In a few weeks time Brighton & Hove will no longer have a daily paper. In reality the paper we already have has declined so much that most people will not notice that they will be buying a Southampton paper with a couple of Brighton and Hove inserts.
Next Thursday and Friday November 18/19th journalists on the local Argus go on strike. Argus owners, Newsquest, who in turn are owned by the massive US Gannett Foundation, have decided to relocate to Southampton. 7 journalists will be sacked in Brighton and just 2 will remain in a poky little office faxing over undigested press releases.
The new Argus will have a couple of pages at most devoted to Brighton & Hove. There will be a central paper with various local inserts, all produced in Southampton and all making a small fortune for the appropriately named Gannetts. Our local paper, warts and all, will have disappeared. It goes without saying that strikers should be given full support and I urge everyone to turn up to the picket lines, from 8 am onwards at Crowhurst Road, Hollingbury (itself 4 miles out of town) to demonstrate their solidarity with the journalists. Tonight Brighton & Hove District Trades Union Council voted to send a donation to the strikers’ hardship fund and to give their full support.
The Argus has declined rapidly in the last 4 years and under its current editor, Michael Beard, has become a shadow of its former self. Its staff are constantly changing, so bad is the pay, and they have been pared to the bone.
There are no investigative reporters at the Argus any longer. As Andy Richards from UNISON at the Council recalled at tonight’s Trades Council meeting, when workers were successfully opposing the New Labour Council’s attempts to privatise Housing Benefit and give the contract to Capita, an Argus journalist went up to Lambeth, whose Housing Benefit service Capita ran, and spoke to ordinary people about how crap the service was. That played a major part in stopping Capita, which had taken on Council Leader Lord Steve Bassam as a Consultant, from taking over the HB Service in Brighton & Hove.
No one covers the courts. When I recently sent out a press release about a local Employment Tribunal I was told that the idea of an Argus journalist covering a 2 day hearing was out of the question. 6 years ago a reporter sat through all 6 days of a hearing. Press releases are printed in whole or not at all.
I was told over a year ago by a Tory councillor that the Argus was going to relocate to Southampton. When I put that to a journalist on the Argus he denied it. Now it is all too true, having already shifted their printing to Southampton.
Years ago we had the Brighton & Hove Gazette now there is the pathetic Leader free sheet.

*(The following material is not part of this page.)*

Compound; Symmetry; Case; Functional; Remark; Result
CoMn; R-3m; (10-10) surface, 5.6 Å film; DFT (PBEsol); doubtful; surface energy γ 3.56 J m-2
HfTiZr₂O₈; C222; -; PBE0; doubtful: it includes the strain energy of another functional's geometry; ΔE_mix vs. I4̄m2 HfZrO₄ and I4̄m2 TiZrO₄ 3.924 meV atom⁻¹
CoCu; P2/m; (001) surface, 6.1 Å film; SevenNet-0 (machine-learned potential); -; surface energy γ 1.61 J m-2
SnPtS₂Se₂; Pm; -; PBE+D3(BJ); -; calculated E_g 0.22 eV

The reality is that Brighton & Hove no longer has a local paper any longer and the only way to bring its owners to their senses is to boycott it. An area the size of Brighton & Hove is entitled to more than a free sheet or centrally produced rag churned out by an American multinational.
The Corporate media is downsizing into free sheets on the lines of London’s Standard. Or the Internet is turning them into Internet only papers as in the USA.
It would be interesting to see where veteran reporter Adam Trimmingham stands on this. My guess is he will support the bosses at the Argus as he has long lost the ability to do anything but tug the forelock of the powers that be. I hope I’m wrong.